Sunday, April 27, 2008

Free your mind

Stephen Poole has written about his own experiment with making his work available on the web. The whole article is worth a read (as are many of the comments), but here's a precis:

At the end of last year, I decided to give away my book, Trigger Happy, in DRM-free .pdf format. I called it 'a kind of experiment'. Thirty thousand downloads later and counting, it’s time to collate the lab results.

More people got Trigger Happy from this website than ever bought a copy of the printed book. The interest shown in an eight-year-old book about videogames by people as far afield as Brazil and Russia has been immensely gratifying.

My book was converted to be readable on the Nintendo DS; and the Nebraska Library Commission made a spiral-bound printed copy for their collection. Links to the download attracted a lot of attention to this site, and in December there was even an article about the book published in the French newspaper Libération.

I put a PayPal button below the download. The proportion of people who left a tip after downloading Trigger Happy was 1 in 1,750, or 0.057%.

If the advocates of “the free distribution of ideas” are serious, they need either a) to come up with a realistic proposal as to how I am to keep feeding myself while giving the fruits of my labours away for free; or b) come out and say honestly that they don’t think any such thing as a 'professional writer' ought to exist, and that I should just get a job like anyone else.

A lot of people paid for the Radiohead and Nine Inch Nails albums even though it was also rapidly possible to download pirated versions for free. But perhaps that was because they were already Radiohead and NIN fans. Will as many people choose to pay for something they don’t have to pay for, when it’s a question of taking a punt on a new artist?

Thanks to Conrad for the link

1 comment:

Anonymous said...

Perhaps you are looking at this all wrong?
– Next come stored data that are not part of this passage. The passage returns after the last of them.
CCSD(T)//ωB97X-D3(BJ) run on H2O⁺ + AlCl + 2e⁻ fragmentation channel of gas-phase AlCl(OH2) under electron impact (remark: not checked against measurements) finished: Eth (thermochemical, 0 K) = 12.82 eV
DD-RSH-CAM run on 2H-molybdenum ditelluride (space group #194), B_i center (remark: a lower state may be missing; a charge may not be stable; this method missed its lab check on levels) finished: PL FWHM (300 K, electron capture, initial charge +1) = 0.24 eV
LAK on r2SCAN geometries run on amorphous In-Ga-Zn-O (In:Ga:Zn = 1:4:1), O atom (bonded to 3 Ga and 1 Zn; 3.06 Å from the defect) at interstitial H (charge +1; as a hydroxyl; nearest metals Ga at 2.5 Å, In at 2.7 Å, Ga at 2.8 Å, In at 3.1 Å and Ga at 3.2 Å) (remark: such values missed their lab check; a learned potential made the glass) finished: ¹⁷O quadrupole coupling constant (C_Q) = 2.87 MHz
PBEsol on r2SCAN+rVV10 geometries run on yttrium replacing hafnium paired with a vacancy of oxygen at the 180-degree domain wall on (100) in polar orthorhombic (Pca21) HfO2, with the tetragonal pattern reversed and the polar layers in register, charge +1, defect at (0, 0, 0) and (0.25, -0.25, -0.25) of the non-polar parent's cell, 3-fold O site, one defect per 51 Å² of wall, wall moving with oxygen crossing the cation plane (remark: not checked against measurements) finished: barrier to domain-wall motion in the defect-free reference, same wall area = 0.103 eV
B2GP-PLYP-D3(BJ)//ωB97X-D3(BJ) run on GeI2⁻ formation by electron attachment to gas-phase GeFI2 with loss of a neutral fluorine atom (remark: not checked against measurements) finished: Eth (thermochemical, 0 K) = 1.59 eV
HSE run on cubic perovskite strontium titanate, W_i center (remark: a lower state may be missing; a further charge may be stable; this method missed its lab check) finished: maximum stable charge state, q_max = 6 e, minimum stable charge state = 0.00 e
r2SCAN on r2SCAN+rVV10 geometries run on adsorbate-free Pt (111) facet, surface Pt atom (bonded to 9 Pt, and to Mo of the adsorbate; 0.1 Å above the adsorbate-free surface's top heavy atom; one of 2 alike) beside the adsorbed product of the step MoO2Cl* → MoO2* + Cl* (earlier: MoO2Cl2 dissociates at its bond to Cl), coverage 0.94 per nm² (remark: the program warned about the relaxation's electronic state; the product may have lower forms) finished: ground-state Bader charge of Pt = -0.26 e, net Bader charge of the core-ionized platinum atom, core-hole charge included = -0.20 e
rev-vdW-DF2//r2SCAN+rVV10 run on bare (110) face of molybdenum, reaction AlEt3 → AlEt2* + Et* (AlEt3 = triethylaluminium), 1.12 nm² cell (remark: r2SCAN+rVV10 missed its lab check on barriers) finished: activation energy from the adsorbed state = 0.11 eV, saddle-point energy relative to the isolated reactants = -2.15 eV
r2SCAN ΔSCF on r2SCAN+rVV10 geometries run on amorphous InGaZnO4 with 6.9 OH groups/nm², surface O atom (bonded to H and Ga, and to Si of the adsorbate; 1.4 Å below the adsorbate-free surface's top heavy atom) beside intact adsorbed SiH3(NMe2), coverage 0.86 per nm² (remark: its lab check passed, but had no case like this; one small patch, and a learned potential made the glass; the surface is metastable, as it has a lower form; partly dissociated, with a bond stretched by over 18%) finished: O 1s XPS binding energy referred to the vacuum level of the surface before adsorption and calibrated to a single measured peak = 537.26 eV, ΔBE(O 1s) vs. the substrate peak = 2.71 eV, ΔBE_initial(O 1s) vs. substrate peak = 1.28 eV, O 1s final-state shift vs. the substrate line = 1.43 eV
HSE06 on r2SCAN geometries run on amorphous In-Ga-Zn-O (In:Ga:Zn = 10:1:1), O atom (bonded to 4 In at 2.08 to 2.37 Å), defect-free, quenched sample 3 (remark: such values missed their lab check; a learned potential made the glass; the sign means little, as η is near 1) finished: ¹⁷O quadrupole coupling constant (C_Q) = 2.88 MHz
RPBE run on δ-Ni2Si(010) / 4 atomic planes of hcp Ru(0001) / δ-Ni2Si(010) junction, listed from the bottom up, matched at 2:11:2 surface cells, strained by up to 2.3%, each crystal's close-packed rows turned from the last one's by 1° then 1° (remark: the same calculation in r2SCAN missed its lab check; an idealized interface) finished: ideal work of adhesion between the ruthenium layer and the Ni2Si above it = 3.51 J/m2
PBEsol on rescaled r2SCAN geometries (VASP) run on germanium (space group #194), substitutional Zr on the Ge site at the I3 (T2) (0001) stacking fault, charge 0 (remark: not checked against measurements; a lower structure may be missing) finished: ΔE_seg (site adjacent to the fault plane, nearest position, negative = segregation favored) = 0.612 eV, segregation energy at the lowest-energy site near the fault (negative = bound) = -0.002 eV
r²SCAN run on amorphous In-Ga-Zn-O (In:Ga:Zn = 1:1:2), O atom (bonded to 1 Ga and 2 Zn at 1.84 to 1.92 Å), defect-free, quenched sample 5 (remark: such values missed their lab check; a learned potential made the glass) finished: ¹⁷O quadrupole coupling constant (C_Q) = 5.43 MHz, ηQ = 0.39
transition-state theory on rev-vdW-DF2//r2SCAN+rVV10 run on hydroxylated α-Al2O3(0001) surface (15.3 bridging OH nm⁻²), reaction (O)2AlCl* + H2O → (O)2Al(OH)* + HCl (co-reactant's ligand exchange; following O-H* + AlCl3 → O-AlCl2* + HCl and then O-H* + O-AlCl2* → (O)2AlCl* + HCl; the grafted Al is bonded to two O and one OH of the surface), 1.37 nm² cell (remark: r2SCAN+rVV10 missed its lab check on barriers; the products lie above the transition state; the saddle may be that of another motion) finished: log10 of the gas-surface reaction rate in s⁻¹ per free site at a reactant gas pressure of 1 Torr and 100 °C = 3.8, log10 of the gas-surface reaction rate in s⁻¹ per free site at a reactant gas pressure of 1 Torr and 200 °C = 3.4, log10 of the gas-surface reaction rate in s⁻¹ per free site at a reactant gas pressure of 1 Torr and 300 °C = 3.2, log10 of the gas-surface reaction rate in s⁻¹ per free site at a reactant gas pressure of 1 Torr and 400 °C = 3.1, log10 k (s⁻¹) for barrier crossing from the adsorbed state, 100 °C = 6.5, log10 k (s⁻¹) for barrier crossing from the adsorbed state, 200 °C = 7.7
ωB97X-D3(BJ) run on gaseous LaCl2, name: lanthanum dichloride finished: Hirshfeld charge on La = 0.64 e, Hirshfeld charge on each Cl atom = -0.32 e, Hirshfeld Nα − Nβ for the La atom = 0.97, Hirshfeld spin density on each chlorine atom = 0.02
HSE06 at r2SCAN's lattice run on low quartz (silica), nearest-neighbor N_O–Sn_Si pair, charge -1, C1 symmetry, atom: the defect's N, with 1 Si and 1 Sn as neighbours finished: Einstein wavenumber ν̃_E in the stiffest direction with the remaining atoms held fixed = 1025 cm⁻¹
B2GP-PLYP-D3(BJ)//ωB97X-D3(BJ) run on electron-impact ion-pair formation from gas-phase NbFCl3 giving NbCl3⁺ and F⁻ (remark: not checked against measurements) finished: Eth (thermochemical, 0 K) = 10.15 eV
rev-vdW-DF2 run on Al(CH3CH(CH2)CH3)F2(ads) on Al3Ti(110) with outermost Al layer (remark: this method missed its lab check on binding energies) finished: Gibbs free energy change on adsorption (harmonic) at 200 °C and 10 Pa = -0.61 eV, Gibbs free energy change on adsorption (harmonic) at 300 °C and 10 Pa = -0.32 eV, Gibbs free energy change on adsorption (harmonic) at 400 °C and 10 Pa = -0.04 eV
r2SCAN with HSE06 band edges run on yttrium aluminum nitride (YAl3N4) (space group #8), S_N center, an ordered alloy, on the 2a site with 4 Al neighbours at a mean 2.02 Å, in the growth that favours it most, with chemical potentials relative to the elements of -3.52 eV for S and -2.89 eV for N (remark: the host itself is unstable; the chemical potentials are unsure; not converged with the cell's size; not checked against measurements) finished: defect formation energy ΔHD,q (q = +1, EF = EV) = -2.40 eV, defect formation energy ΔHD,q (q = -1, EF = EV) = 5.58 eV, E_form (EF at midgap) = -0.55 eV
harmonic transition-state theory on optB88-vdW//rev-vdW-DF2 run on RuSi(110) (CsCl type, Ru/Si-terminated): cyclo[CH(SiI3)CHCHCHCH]* → cyclo[CH(SiI2)CHCHCHCH]* + I* (remark: the same calculation in rev-vdW-DF2 missed its lab check on barriers) finished: log10 kf(200 °C) in s⁻¹ = 10.9, log10 kf(300 °C) in s⁻¹ = 11.2, log10 kf(400 °C) in s⁻¹ = 11.5, 300 °C reverse rate constant per site at unit coverages, log10(k/s⁻¹) = -5.1, log10 of the reactive sticking coefficient at 300 °C = 0.0
RPBE on r2SCAN geometries run on titanium disilicide (space group #70), Pt_i center (remark: not checked against measurements) finished: E_sol(Pt) vs. bulk Pt = 1.44 eV
HSE06-D3(BJ)//r2SCAN+rVV10 run on HfF4(100), reaction Hf(Me2amd)2* + F* + H(Me2amd)(g) → Hf(Me2amd)3* + HF(g) (Me2amd = N,N'-dimethylacetamidinate) at a top Hf atom (originally bonded to 6 F), 1.52 nm² cell (remark: not checked against measurements; a state may be metastable) finished: energy of reaction for ligand uptake = 0.82 eV
harmonic transition-state theory on rev-vdW-DF2 run on reaction of Al(CH3CH(CH2)CH3)3Br* with ScBr2* to give Al(CH3CH(CH2)CH3)2Br* and Sc(CH3CH(CH2)CH3)Br2* on the Al/Sc-terminated (111) surface of Al3Sc (remark: this method missed its lab check on barriers; the saddle is only one stage's, and another may be higher; DFT didn't follow the whole path) finished: lg(kf/s⁻¹) at 200 °C, site-normalised, unit coverages = 6.5, lg(kf/s⁻¹) at 300 °C, site-normalised, unit coverages = 7.8, lg(kf/s⁻¹) at 400 °C, site-normalised, unit coverages = 8.6, 300 °C reverse rate constant per site at unit coverages, log10(k/s⁻¹) = 0.8
B2GP-PLYP-D3(BJ)//ωB97X-D3(BJ) run on gas-phase dissociation SiH3CH2SiH2Me → SiH3CHSiH2CH3 + H, parent molecule: 1,3-disilabutane (remark: not checked against measurements) finished: bond dissociation energy D_0 = 4.12 eV
B2GP-PLYP-D3(BJ)//ωB97X-D3(BJ) run on gas-phase dissociative electron attachment e⁻ + ZnCl(iPr-amd) → ZnCl⁻ + iPr-amd, iPr-amd: N,N'-diisopropylacetamidinato (remark: not checked against measurements) finished: Eth (thermochemical, 0 K) = 1.85 eV
r2SCAN+rVV10 run on Ce:ZrO2, tetragonal P42/nmc, 6.25% cation-site substitution, dopants ordered into adjacent cation planes in turn perpendicular to the polar-phase c axis, stress-free, Zr30Ce2O64 cell (remark: this method missed its lab check) finished: ΔE relative to the polar Pca2_1 phase = 13.8 meV per formula unit
optB88-vdW//rev-vdW-DF2 run on Ti(HBr)NBr3(ads) on TiN(100) with N/Ti termination (remark: the same calculation in rev-vdW-DF2 missed its lab check) finished: ΔE_form (ref. Ti(s), HBr(g), NH3(g), H2(g)) = -7.54 eV
ωB97M-V//r2SCAN+rVV10 run on bare monoclinic HfO2(-111), reaction Hf* + MoF6(g) → [1 Mo in Hf's place, with 2 F adsorbed]* + HfF4(g) at a top Hf atom (originally bonded to 6 O), 1.31 nm² cell (remark: not checked against measurements) finished: reaction energy ΔE of the surface conversion = -2.41 eV
DD-r2SCAN run on α-gallium nitride, H_i center, net spin 1 μB at charge 0 and 0 μB at charge -1 (remark: one charge is never the lowest (negative U); such values missed their lab check) finished: emission bandwidth at 0 K for hole capture by a center of charge -1 = 0.45 eV
scalar-relativistic r2SCAN run on two-atom system of uncharged Na and Co in free space, lowest electronic state found, head-on collision, by centre-of-mass energy (remark: not checked against measurements; r2SCAN's free Co atom has a configuration that isn't the lowest in CCSD(T)) finished: r_min at 1 eV = 1.761 Å, r_min at 3 eV = 1.587 Å, r_min at 10 eV = 1.337 Å, r_min at 30 eV = 1.099 Å, r_min at 100 eV = 0.849 Å
PBE0-D3(BJ)//ωB97X-D3(BJ) run on gas-phase dissociation B(CH2tBu)Cl2 → BCl2 + CH2tBu (remark: not checked against measurements) finished: bond dissociation energy D_0 = 4.25 eV
optB88-vdW//rev-vdW-DF2 run on CFO* dissociation to CO* + F* at the (0001) surface of cobalt (remark: the same calculation in rev-vdW-DF2 missed its lab check) finished: forward activation barrier from the adsorbed reactant = 0.23 eV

People still take a chance on new authors, musicians, directors, etc. everyday with their money. Perhaps the reason why you had so many downloads wasn't mostly caused by starting to offer it for free, but because your advertising wasn't adequate before?

I would have offered the first half of your book for free with the ability to buy the second half. Or perhaps do a sequel after this book to bank off of all the publicity from this one. The reason you received so many downloads was that now you were accessing your niche market due to the content of your book.